## Task requirements
Only the lines of the data below from the one with "300 °C 3.32 eV |" through the one with "largest on-site spin" are wanted. Repeat them exactly.

## Task input
════════

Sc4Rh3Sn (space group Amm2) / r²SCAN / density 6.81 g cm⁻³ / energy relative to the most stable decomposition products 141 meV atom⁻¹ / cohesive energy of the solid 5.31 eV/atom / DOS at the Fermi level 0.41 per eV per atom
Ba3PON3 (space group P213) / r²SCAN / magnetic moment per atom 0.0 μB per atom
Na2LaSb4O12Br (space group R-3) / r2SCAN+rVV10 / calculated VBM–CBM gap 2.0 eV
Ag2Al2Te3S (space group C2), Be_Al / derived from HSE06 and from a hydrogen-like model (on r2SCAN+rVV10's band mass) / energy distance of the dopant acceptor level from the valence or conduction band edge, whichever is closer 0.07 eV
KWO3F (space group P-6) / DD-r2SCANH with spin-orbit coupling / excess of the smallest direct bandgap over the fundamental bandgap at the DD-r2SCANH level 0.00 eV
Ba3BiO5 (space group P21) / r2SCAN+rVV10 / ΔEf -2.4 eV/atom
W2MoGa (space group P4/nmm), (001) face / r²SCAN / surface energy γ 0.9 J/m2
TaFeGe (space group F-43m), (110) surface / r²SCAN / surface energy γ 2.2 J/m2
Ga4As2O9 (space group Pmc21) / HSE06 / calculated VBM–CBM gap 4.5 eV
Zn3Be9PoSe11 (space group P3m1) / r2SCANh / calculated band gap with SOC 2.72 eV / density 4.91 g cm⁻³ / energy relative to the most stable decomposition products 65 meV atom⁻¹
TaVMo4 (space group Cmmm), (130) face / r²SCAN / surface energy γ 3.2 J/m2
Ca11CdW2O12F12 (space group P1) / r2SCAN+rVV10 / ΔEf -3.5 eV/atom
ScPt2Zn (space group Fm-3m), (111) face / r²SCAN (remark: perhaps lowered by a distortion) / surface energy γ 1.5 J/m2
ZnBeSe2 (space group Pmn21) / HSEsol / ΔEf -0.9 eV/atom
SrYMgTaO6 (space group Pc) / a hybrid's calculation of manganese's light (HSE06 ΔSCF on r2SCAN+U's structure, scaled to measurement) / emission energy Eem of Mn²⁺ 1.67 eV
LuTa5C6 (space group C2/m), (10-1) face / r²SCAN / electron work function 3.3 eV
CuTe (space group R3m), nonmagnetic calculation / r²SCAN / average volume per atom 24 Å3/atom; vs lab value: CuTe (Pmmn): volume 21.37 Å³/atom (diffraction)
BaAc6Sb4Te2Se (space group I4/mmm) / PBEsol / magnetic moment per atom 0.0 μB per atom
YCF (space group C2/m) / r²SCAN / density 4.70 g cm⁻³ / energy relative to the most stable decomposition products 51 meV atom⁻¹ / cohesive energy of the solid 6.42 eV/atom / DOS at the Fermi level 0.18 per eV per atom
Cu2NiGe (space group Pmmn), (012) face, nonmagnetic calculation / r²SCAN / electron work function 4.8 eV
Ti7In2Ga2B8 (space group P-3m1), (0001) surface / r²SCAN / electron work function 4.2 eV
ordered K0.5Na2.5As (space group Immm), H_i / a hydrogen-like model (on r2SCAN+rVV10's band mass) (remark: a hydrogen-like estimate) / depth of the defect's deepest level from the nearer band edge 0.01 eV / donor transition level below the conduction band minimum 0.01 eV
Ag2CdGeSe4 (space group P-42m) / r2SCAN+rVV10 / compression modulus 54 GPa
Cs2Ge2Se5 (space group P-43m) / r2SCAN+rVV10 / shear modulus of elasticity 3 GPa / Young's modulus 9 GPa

════════

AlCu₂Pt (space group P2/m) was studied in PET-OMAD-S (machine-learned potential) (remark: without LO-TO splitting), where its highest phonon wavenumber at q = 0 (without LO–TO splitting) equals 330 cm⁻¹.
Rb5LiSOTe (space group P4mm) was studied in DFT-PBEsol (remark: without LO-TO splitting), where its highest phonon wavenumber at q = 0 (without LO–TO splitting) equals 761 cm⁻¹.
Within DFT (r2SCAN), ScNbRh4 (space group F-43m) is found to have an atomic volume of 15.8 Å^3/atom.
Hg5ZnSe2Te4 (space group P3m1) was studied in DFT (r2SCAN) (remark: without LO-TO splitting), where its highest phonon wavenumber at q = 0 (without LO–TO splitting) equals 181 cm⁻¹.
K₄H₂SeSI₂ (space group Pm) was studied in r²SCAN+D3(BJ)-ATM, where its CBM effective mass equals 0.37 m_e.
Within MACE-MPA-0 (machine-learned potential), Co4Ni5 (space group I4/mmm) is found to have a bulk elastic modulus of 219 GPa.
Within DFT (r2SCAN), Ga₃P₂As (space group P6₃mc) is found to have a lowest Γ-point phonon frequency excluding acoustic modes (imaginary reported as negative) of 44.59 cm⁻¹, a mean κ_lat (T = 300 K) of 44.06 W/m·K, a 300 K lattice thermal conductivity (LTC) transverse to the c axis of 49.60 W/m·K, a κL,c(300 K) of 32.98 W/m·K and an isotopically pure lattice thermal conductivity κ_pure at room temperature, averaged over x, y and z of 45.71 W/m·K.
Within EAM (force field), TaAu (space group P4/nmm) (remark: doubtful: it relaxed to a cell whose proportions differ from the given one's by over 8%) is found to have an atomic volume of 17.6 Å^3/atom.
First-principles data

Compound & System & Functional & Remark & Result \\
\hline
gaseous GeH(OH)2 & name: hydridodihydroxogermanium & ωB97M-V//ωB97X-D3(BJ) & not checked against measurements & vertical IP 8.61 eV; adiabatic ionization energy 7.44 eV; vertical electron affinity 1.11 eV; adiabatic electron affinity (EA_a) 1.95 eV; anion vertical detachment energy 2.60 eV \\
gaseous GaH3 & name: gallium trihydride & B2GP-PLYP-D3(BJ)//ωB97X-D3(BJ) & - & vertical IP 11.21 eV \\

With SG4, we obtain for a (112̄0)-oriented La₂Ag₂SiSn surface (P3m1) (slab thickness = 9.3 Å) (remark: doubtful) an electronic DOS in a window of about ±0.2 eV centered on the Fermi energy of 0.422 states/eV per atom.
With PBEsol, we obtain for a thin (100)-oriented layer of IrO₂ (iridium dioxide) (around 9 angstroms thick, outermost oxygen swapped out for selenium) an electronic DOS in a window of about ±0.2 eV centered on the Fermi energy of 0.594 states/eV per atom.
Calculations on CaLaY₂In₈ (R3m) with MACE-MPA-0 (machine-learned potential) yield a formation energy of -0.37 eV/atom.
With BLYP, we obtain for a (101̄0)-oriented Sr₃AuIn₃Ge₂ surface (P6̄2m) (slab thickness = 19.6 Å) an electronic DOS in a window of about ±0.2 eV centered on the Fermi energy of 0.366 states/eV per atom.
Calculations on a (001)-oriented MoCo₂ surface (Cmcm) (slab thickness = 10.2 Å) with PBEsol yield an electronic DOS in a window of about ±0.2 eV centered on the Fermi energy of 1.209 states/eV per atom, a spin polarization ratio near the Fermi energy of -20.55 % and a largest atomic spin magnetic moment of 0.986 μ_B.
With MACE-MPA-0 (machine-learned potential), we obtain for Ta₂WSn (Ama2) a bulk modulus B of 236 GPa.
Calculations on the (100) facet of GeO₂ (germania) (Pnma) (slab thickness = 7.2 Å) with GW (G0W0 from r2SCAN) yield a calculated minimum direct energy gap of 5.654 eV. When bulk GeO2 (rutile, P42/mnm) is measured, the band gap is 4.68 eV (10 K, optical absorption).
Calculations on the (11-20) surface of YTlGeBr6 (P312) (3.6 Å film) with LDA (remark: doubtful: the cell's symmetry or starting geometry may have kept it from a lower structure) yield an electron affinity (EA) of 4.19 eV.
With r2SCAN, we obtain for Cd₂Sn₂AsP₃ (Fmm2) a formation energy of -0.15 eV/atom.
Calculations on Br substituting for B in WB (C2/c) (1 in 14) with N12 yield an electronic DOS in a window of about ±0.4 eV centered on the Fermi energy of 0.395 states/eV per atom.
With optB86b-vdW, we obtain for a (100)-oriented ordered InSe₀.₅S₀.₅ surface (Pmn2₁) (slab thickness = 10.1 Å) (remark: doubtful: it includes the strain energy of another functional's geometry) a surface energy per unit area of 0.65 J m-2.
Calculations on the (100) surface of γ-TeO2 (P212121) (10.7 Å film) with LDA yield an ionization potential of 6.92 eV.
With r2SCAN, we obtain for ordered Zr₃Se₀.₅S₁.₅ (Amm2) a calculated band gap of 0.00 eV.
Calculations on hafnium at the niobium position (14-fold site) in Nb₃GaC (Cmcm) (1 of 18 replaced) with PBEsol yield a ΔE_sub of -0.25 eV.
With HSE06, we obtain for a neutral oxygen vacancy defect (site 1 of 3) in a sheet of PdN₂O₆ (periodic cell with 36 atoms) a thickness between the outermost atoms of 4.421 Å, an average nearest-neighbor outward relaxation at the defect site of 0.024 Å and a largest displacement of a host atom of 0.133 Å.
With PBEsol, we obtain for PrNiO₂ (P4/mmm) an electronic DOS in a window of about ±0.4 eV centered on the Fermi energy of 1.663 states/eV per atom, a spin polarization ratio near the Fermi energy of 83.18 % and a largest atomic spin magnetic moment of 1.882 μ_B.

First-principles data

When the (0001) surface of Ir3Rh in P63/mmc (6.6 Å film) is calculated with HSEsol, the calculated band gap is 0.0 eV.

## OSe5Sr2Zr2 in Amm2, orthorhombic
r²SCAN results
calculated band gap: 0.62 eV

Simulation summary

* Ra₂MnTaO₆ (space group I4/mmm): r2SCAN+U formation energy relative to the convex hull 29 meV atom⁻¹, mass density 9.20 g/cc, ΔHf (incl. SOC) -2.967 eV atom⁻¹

════════

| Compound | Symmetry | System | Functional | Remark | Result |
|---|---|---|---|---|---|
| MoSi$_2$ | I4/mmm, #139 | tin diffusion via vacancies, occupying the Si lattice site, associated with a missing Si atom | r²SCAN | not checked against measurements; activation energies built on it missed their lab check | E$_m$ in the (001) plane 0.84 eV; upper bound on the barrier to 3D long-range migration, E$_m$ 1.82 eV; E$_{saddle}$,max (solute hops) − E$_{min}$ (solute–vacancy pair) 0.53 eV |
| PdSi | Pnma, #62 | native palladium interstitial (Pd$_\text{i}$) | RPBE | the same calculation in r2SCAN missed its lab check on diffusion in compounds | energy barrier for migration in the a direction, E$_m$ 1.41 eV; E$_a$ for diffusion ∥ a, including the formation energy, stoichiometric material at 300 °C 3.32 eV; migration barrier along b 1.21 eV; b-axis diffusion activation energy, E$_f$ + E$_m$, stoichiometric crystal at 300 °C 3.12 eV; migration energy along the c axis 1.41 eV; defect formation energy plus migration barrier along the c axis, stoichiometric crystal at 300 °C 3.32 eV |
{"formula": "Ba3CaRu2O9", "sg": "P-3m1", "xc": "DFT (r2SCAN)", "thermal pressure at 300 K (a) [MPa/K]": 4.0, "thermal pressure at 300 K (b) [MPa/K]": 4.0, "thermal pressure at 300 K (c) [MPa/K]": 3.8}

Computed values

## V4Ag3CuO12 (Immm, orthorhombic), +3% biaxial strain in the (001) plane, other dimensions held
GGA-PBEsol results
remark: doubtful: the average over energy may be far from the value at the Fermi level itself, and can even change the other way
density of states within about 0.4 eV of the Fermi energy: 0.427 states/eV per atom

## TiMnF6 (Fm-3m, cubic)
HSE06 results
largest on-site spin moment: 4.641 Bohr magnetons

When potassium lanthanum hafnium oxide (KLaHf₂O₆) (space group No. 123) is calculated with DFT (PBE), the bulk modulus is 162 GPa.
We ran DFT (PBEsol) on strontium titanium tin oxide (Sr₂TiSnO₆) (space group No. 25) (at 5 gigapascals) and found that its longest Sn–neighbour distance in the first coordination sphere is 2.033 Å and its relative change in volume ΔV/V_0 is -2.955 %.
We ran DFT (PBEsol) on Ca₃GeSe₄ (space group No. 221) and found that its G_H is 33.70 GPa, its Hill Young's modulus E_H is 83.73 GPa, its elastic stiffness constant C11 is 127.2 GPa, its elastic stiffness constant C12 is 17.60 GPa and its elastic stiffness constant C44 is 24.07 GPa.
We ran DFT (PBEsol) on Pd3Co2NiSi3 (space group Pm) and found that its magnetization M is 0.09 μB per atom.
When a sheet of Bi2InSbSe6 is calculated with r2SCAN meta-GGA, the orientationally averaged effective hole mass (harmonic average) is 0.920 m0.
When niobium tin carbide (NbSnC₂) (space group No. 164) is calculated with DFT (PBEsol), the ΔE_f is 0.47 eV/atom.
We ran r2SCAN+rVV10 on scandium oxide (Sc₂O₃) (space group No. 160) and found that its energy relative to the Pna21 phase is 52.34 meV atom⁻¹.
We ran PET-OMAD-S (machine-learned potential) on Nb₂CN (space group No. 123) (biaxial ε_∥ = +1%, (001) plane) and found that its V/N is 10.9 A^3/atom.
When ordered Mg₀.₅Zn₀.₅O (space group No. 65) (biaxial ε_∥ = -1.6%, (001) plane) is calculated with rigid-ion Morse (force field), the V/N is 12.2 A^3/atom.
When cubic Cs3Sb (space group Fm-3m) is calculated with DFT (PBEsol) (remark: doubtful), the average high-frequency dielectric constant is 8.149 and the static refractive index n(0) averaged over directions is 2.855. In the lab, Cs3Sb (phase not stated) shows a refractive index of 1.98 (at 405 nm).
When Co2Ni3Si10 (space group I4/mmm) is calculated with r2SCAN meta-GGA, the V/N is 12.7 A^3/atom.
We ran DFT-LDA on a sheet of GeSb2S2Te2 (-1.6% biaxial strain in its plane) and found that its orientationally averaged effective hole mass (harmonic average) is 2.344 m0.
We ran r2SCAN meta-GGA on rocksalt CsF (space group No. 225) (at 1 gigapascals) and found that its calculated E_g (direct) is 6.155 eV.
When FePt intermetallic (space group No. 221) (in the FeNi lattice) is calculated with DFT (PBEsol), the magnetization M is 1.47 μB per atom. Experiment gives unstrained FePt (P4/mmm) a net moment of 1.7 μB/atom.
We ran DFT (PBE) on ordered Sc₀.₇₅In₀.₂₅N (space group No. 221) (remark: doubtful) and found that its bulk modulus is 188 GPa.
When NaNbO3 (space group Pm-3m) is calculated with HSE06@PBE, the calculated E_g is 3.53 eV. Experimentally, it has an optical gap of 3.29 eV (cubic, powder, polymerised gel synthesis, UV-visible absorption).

════════

## Written response
| PdSi | Pnma, #62 | native palladium interstitial (Pd$_\text{i}$) | RPBE | the same calculation in r2SCAN missed its lab check on diffusion in compounds | energy barrier for migration in the a direction, E$_m$ 1.41 eV; E$_a$ for diffusion ∥ a, including the formation energy, stoichiometric material at 300 °C 3.32 eV; migration barrier along b 1.21 eV; b-axis diffusion activation energy, E$_f$ + E$_m$, stoichiometric crystal at 300 °C 3.12 eV; migration energy along the c axis 1.41 eV; defect formation energy plus migration barrier along the c axis, stoichiometric crystal at 300 °C 3.32 eV |
{"formula": "Ba3CaRu2O9", "sg": "P-3m1", "xc": "DFT (r2SCAN)", "thermal pressure at 300 K (a) [MPa/K]": 4.0, "thermal pressure at 300 K (b) [MPa/K]": 4.0, "thermal pressure at 300 K (c) [MPa/K]": 3.8}

Computed values

## V4Ag3CuO12 (Immm, orthorhombic), +3% biaxial strain in the (001) plane, other dimensions held
GGA-PBEsol results
remark: doubtful: the average over energy may be far from the value at the Fermi level itself, and can even change the other way
density of states within about 0.4 eV of the Fermi energy: 0.427 states/eV per atom

## TiMnF6 (Fm-3m, cubic)
HSE06 results
largest on-site spin moment: 4.641 Bohr magnetons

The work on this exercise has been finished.